Copy exactly, and copy only, the lines from the one bearing "13.5 Å³ per atom" through the final line of the records.

──────── DATA SUPPLIED

Calculated properties

When a neutral In vacancy defect in zinc-blende indium(III) arsenide [F-43m] (32-atom cell) is calculated with r²SCAN (remark: doubtful: the moment doesn't fit the electron count, so bands are partly filled on this k-mesh), the net spin magnetic moment per cell is 1.888 μ_B and the largest atomic spin magnetic moment is 0.165 μ_B.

Calculations on a 2D form of orthorhombic BN (space group Fmm2) (1 layer) with rev-vdW-DF2 yield an energy of cleavage of 0.34 J m⁻².

Calculations on a 2D form of 3R-WS₂ (space group R3m) (2 layers) with PBE+D3(BJ) yield an energy of cleavage of 0.57 J m⁻².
DFT results

The initial uptake of tricarbonyl(trimethylenemethane)ruthenium after the inhibitor butanethiol (100 Pa; a full layer wherever it stays) on Cu2O(100) (native Cu oxide model, 5.6 bridging OH/nm²) vs. a-SiO2 (4.1 OH/nm²) (p_precursor = 10 Pa) was studied in transition-state theory on optB88-vdW//r2SCAN+rVV10 (no better than guessing on published processes) (remark: r2SCAN+rVV10 missed its lab check on sticking probabilities; first steps on ideal surfaces, not a film's selectivity; one patch of a glass that a learned potential made; the reference surface relaxed to a lower form; the slab has a lower form; this approach missed its lab check on selectivity; uptake on oxidised Cu may be too low), where its lg of the uptake rate on surface-oxidised Cu relative to that on SiO2, at 150 °C equals -72.4.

Computed values

* Y2GaAlN4 (P3m1), at p = 3 GPa: WC average volume per atom 14.1 Å³ per atom
* ZrSSe (P3m1): DFT (LDA) average volume per atom 22.5 Å³ per atom
* Cs3HI2 (P4/mmm): PBE+D3(BJ) average volume per atom 54.6 Å³ per atom
* CoAu3Cu2Sn6 (P-3m1): MACE-MPA-0 (machine-learned potential) average volume per atom 21.1 Å³ per atom
* cubic AlN (F-43m): RPBE average volume per atom 10.8 Å³ per atom [measured: AlN (P63mc): volume = 10.43 Å³/atom (diffraction)]
* MgTiO3 (P4mm): DFT-PBEsol average volume per atom 12.2 Å³ per atom [measured: MgTiO3 (R-3): volume = 10.25 Å³/atom (diffraction)]
* Sr2RuPbO6 (I4/m): DFT-PBE average volume per atom 14.5 Å³ per atom
* LiCaLaHf3O9 (P3m1): MACE-MPA-0 (machine-learned potential) average volume per atom 14.1 Å³ per atom
* InAs (Immm): PET-MAD-S 1.6 (machine-learned potential) average volume per atom 23.0 Å³ per atom [measured: InAs (F-43m): volume = 27.79 Å³/atom (diffraction)]
* Mg2CdZn2Te5 (Imm2), +0.75% isotropic strain within the (010) plane: DFT-PBEsol average volume per atom 31.5 Å³ per atom
* WMoO6 (Imma), at p = 6 GPa: DFT-r2SCAN average volume per atom 13.5 Å³ per atom
* OsRuAs4 (P2/m): PET-MAD-S 1.6 (machine-learned potential) average volume per atom 17.1 Å³ per atom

────────────────

*YOUR SOLUTION*:
* WMoO6 (Imma), at p = 6 GPa: DFT-r2SCAN average volume per atom 13.5 Å³ per atom
* OsRuAs4 (P2/m): PET-MAD-S 1.6 (machine-learned potential) average volume per atom 17.1 Å³ per atom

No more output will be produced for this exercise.